“A Good Hunter Could Shoot One Hundred Or More Buffalo In The Morning”

An excerpt from Railroads in the Days of Steam, which recalls how railroad development was perilous for buffalo herds:

“When the first railroads crossed the Mississippi River, the Great Plains were covered from Texas to Canada with vast herds of bison, or American buffalo. 

In the late 1860s and early 1870s, it seemed that everyone who followed the Union Pacific, the Kansas Pacific, and the Santa Fe railroads into the Prairie country wanted the buffalo killed off. Soldiers said they could not tame the hostile Prairie Indians as long as they could depend on the buffalo herds for food. Cattlemen wanted to run longhorns on the big natural pasture occupied by the buffalo.

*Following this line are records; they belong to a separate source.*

Predictions of a model fitted to DFT for materials that may not exist (not simulated directly):

Formula	Symmetry	Theory	Electron band mass [mₑ]
C7H2NBr2Cl	P21/m	ML-r2SCAN+rVV10	3.7
MoCaF5	P21/c	ML-r2SCAN+U	1.56
B7H6N2O2Ba	Pna21	ML-r2SCAN+rVV10	3.0
Be2ThB2O7	I-4	ML-r2SCAN+rVV10	8.2
ordered InAs0.875P0.125	F-43m	ML-r2SCAN+rVV10	0.050
BiPaCa2O6	R-3	ML-DFT (r2SCAN)	9.1
OsCa2IO6	C2/m	ML-DFT (r2SCAN)	2.03
Na6Y2Br2O11	Pmn21	ML-DFT (r2SCAN)	0.98
MnRbO3	Pbcm	ML-DFT (r2SCAN)	8.5
YGdSe2F2	P4mm	ML-DFT (r2SCAN)	0.38
Na3SrTl2B5MoO16	Pm	ML-DFT (r2SCAN)	0.95
CaSr4BaTe6	P63mc	ML-r2SCAN+rVV10	0.44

A fitted model's guesses for known or invented materials:

Calculations on magnesium incorporated on the gallium sublattice in HgGa4As4Se [R3m] with ML-DFT-HSE06 (remark: further charges may be stable) yield a transition level above valence band (0/-1) of 0.00 eV. Calculations on amorphous Ge36As7Se57 (at.%) with ML-r2SCAN+D3 (remark: a learned potential made the glass) yield a formation energy of -0.14 eV/atom. Calculations on a neutral Rh vacancy in In3RhO6 [R-3] (Rh-rich) with ML-DFT-r2SCAN yield a formation energy of 4.11 eV. Calculations on the SnO(001)/In(101) interface with ML-r2SCAN+rVV10 with HSE06 band edges yield an electron barrier of -0.36 eV. Calculations on ZrTa2Ga2SnRh3 [C2/c] (at a temperature of 300 K) with ML-DFT-r2SCAN yield an isotopically pure lattice thermal conductivity of 8.3 W/(m K). Calculations on Sb on Ge's site in Ru2Ge3 [Pbcn] with ML-DFT-HSE06 (remark: further charges may be stable) yield a transition level above valence band (+1/0) of 0.85 eV. With ML-r2SCAN+U+rVV10, we obtain for CuFeO(OH)F2 [P1] a shear modulus of 45.2 GPa. Calculations on Co7Pt [Fm-3m] with ML-DFT-r2SCAN yield a plasma frequency of 6.27 eV.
Approximate values from a learned model for real and hypothetical materials

ML-r²SCAN+rVV10 run on amorphous Zn63Sn37 oxide (remark: a learned potential made the glass) finished: formation energy = -1.65 eV/atom
ML-r2SCAN run on monoclinic GaPSe2S2(20-1) surface [C2, monoclinic] finished: ionization potential = 6.11 eV
ML-r²SCAN+U run on monoclinic FeMn2KO6(001) surface [C2/m, monoclinic] finished: ionization potential = 3.46 eV
ML-r²SCAN+rVV10 run on orthorhombic GaGe2As [Pmn21, orthorhombic] (remark: without LO-TO splitting) finished: top optical phonon = 292 cm⁻¹
ML-rev-vdW-DF2 run on trigonal Gd2N [P-3m1, trigonal] finished: estimated band gap = 0.00 eV
ML-HSE06 run on amorphous Ge14Ga14Si5Se67 (remark: a learned potential made the glass) finished: estimated gap without tail states = 2.23 eV
ML-r²SCAN+rVV10 run on monolayer WS2 on Cu(110) finished: unrelaxed work of separation = 0.97 J/m²
ML-HSEsol run on La2Al3BiAs8 [P-1] finished: static permittivity = 21.4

| Compound | Space group | Theory | Lattice vibrational free energy at 298 K [meV per atom] |
|---|---|---|---|
| Hg₂Ta₃SbH₄F₂₈ | Cmc2₁, #36 | ML-r2SCAN+rVV10 | 35 |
* PdP2F8 (C2/m): ML-HSE predicted band gap 3.54 eV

Professional buffalo hunters were at work on the Plains in the years just after the Civil War providing meat for railroad construction camps and selling a few buffalo robes. But the slaughter of the buffalo did not begin in earnest until 1871, when word came of a market for buffalo hides in England.

A good hunter could shoot one hundred or more buffalo in the morning, then he would call his skinning crew to come up with the wagons. Hides were staked out on the prairie to dry. A well-cured hide was worth from $2.75 to $4, and many hunters earned more than $100 a day.

Passengers on the early trains could see large herds of buffalo, deer and antelope grazing calmly beside the tracks. They would open the car windows and shoot at the herds as the train sped along.”